#### [Work required]
For the records below, tally the lines that include the word "centre" and report the number alone.

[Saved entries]
********************

AlScInN3 (C2/m)

This crystal was built from YScInN3 (Imm2; itself made from ScN by substitution) by replacing Y by Al, then rearranging the Al and In atoms into a pattern of space group C2.

Method
VASP relaxed the cell in PBEsol, with PBE PAW potentials (N, Al, Sc_sv, In_d), a 520 eV cutoff, Gaussian smearing of 0.02 eV. That geometry also served for mBJ (VASP). A copy was also relaxed with the machine-learned potential PET-OMat-S.

Computing times, on virtual CPUs of a shared server
Method | k-points | One run
PBEsol (VASP) | 6×6×5 | 4.8 min on 1 CPU
mBJ (VASP) | 6×6×5 | 5.1 min on 2 CPUs
PET-OMat-S | n/a | under 1 s on 1 CPU
One run is the wall time to compute the 12-atom cell from scratch, at fixed geometry with those k-points, plus any analysis of its bands, orbitals and charges, which differs between methods.

Structure
The crystal is monoclinic (C2/m). Its primitive cell in extended XYZ format, in Å:
12
Lattice="-1.561 -2.2184 -4.6306 -1.561 -2.2184 4.6306 -3.1358 4.4463 0" pbc="T T T"
N -2.978 -2.19 0
N -3.28 2.199 0
N -4.763 0.125 1.582
N -1.495 -0.116 1.582
N -1.495 -0.116 -1.582
N -4.763 0.125 -1.582
Sc -1.561 -2.218 -4.631
Sc -3.129 0.005 0
Al -1.561 -2.218 1.543
Al -1.561 -2.218 -1.543
In -3.129 0.005 -3.091
In -3.129 0.005 3.091

Sc has 6 N at 2.18 to 2.28 Å; Al has 6 N at 2.10 to 2.12 Å; In has 6 N at 2.23 to 2.34 Å.

Stability
At 0 K, PET-OMat-S finds no imaginary vibration at the zone centre.

Properties
Band gap (eV): PBEsol gives 1.89, mBJ gives 2.83
Formation energy (eV/atom): PBEsol gives −0.992, PET-OMat-S gives −0.869
Volume per atom (Å³): PBEsol gives 10.73, PET-OMat-S gives 11.01
Bulk modulus (GPa): PET-OMat-S gives 199
Harmonic-mean electron mass (m_e): PBEsol gives 0.248
Harmonic-mean hole mass (m_e): PBEsol gives 0.56, mBJ gives 0.65

In PBEsol the gap is indirect; the valence edge is mainly N p.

Computed properties of RuAu3 (Cmmm)

RuAu3 was derived from RuRh3 (Cmmm) by replacing Rh by Au.

Method
The geometry is from r2SCAN (our DFT code, 500 eV cutoff) under symmetry constraints. Values from the hybrid HSE06 (our DFT code) follow a separate relaxation.

Computing times, on virtual CPUs of a shared AMD EPYC server
Method | k-points | One run
r2SCAN (our DFT code) | 8×8×13 | 57 s on 1 CPU
TPSS (VASP) | 8×8×13 | not given
HSE06 (our DFT code) | 7×7×11 | 62 s on 4 CPUs
One run is the wall time to compute the 4-atom cell from scratch, at fixed geometry with those k-points, plus any analysis of its bands, orbitals and charges, which differs between methods.

A machine-learned potential finds that this structure, once disturbed, distorts and gains at least 11 meV per atom. The plasma energy is the unscreened one, from the bands' slopes on the Fermi surface, which was sampled on a fine grid of its own, and not on the k-mesh. It is not the plasmon's energy, which is shifted by transitions between bands. Among metals that have been measured, Drude fits to optical data mostly come within 10% of such values for simple and noble metals. They are up to about 40% lower for transition metals and their compounds, and lower still for strongly correlated ones. The mean over directions is a root mean square. Spin-orbit coupling can matter with Au: in tests on metals with 5d elements, it lowered the plasma energy by 5% typically and 17% at most. The product ρλ of resistivity and mean free path follows from the Fermi surface alone, which was sampled on a fine grid of its own, and not on the k-mesh. It assumes one mean free path λ for all electrons, and gives neither ρ nor λ by itself. The smaller it is, the less resistivity a thin film's or wire's surfaces add. As a guide to real films it is rough: among metals that have been measured, fits to resistivity against thickness match it for some, and are larger for most, at times tenfold. The mean over directions is a harmonic one. Spin-orbit coupling can matter with Au: in tests on W and Pt, it raised ρλ by 10 to 25%. HSE06 tends to make a metal's bands too wide and its moments too large, so a GGA is often nearer to measurement.

Properties
Formation energy (eV/atom): r2SCAN gives 0.331, HSE06 gives 0.377
Volume per atom (Å³): r2SCAN gives 16.51, HSE06 gives 16.43
Drude plasma energy (mean over directions), in eV: r2SCAN gives 5.14
Resistivity times mean free path, ρλ (mean over directions), in 10⁻¹⁶ Ω m²: r2SCAN gives 11.89

It has no band gap in r2SCAN, and the states at the Fermi level are mainly Ru d. It has none in HSE06 either. Local-orbital vdW-DF2 in the program SIESTA disagrees on the volume per atom, giving 19.19 Å³.

Stability
At 0 K, r2SCAN finds no imaginary vibration at the zone centre, though the machine-learned potential PET-MAD-S 1.6 finds it unstable, with imaginary vibration in a supercell of 64 atoms (down to 54i cm⁻¹). In r2SCAN it is unstable against its elements.

Structure
The crystal is orthorhombic (Cmmm). Its primitive cell in JSON:
{"lattice_angstrom": [[2.9717, -4.0778, 0.0], [2.9717, 4.0778, 0.0], [0.0, 0.0, 2.7256]], "species": ["Ru", "Au", "Au", "Au"], "fractional": [[0.0, 0.0, 0.0], [0.5, 0.5, 0.0], [0.0, 0.5, 0.5], [0.5, 0.0, 0.5]]}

********************

#### [Expected output]
2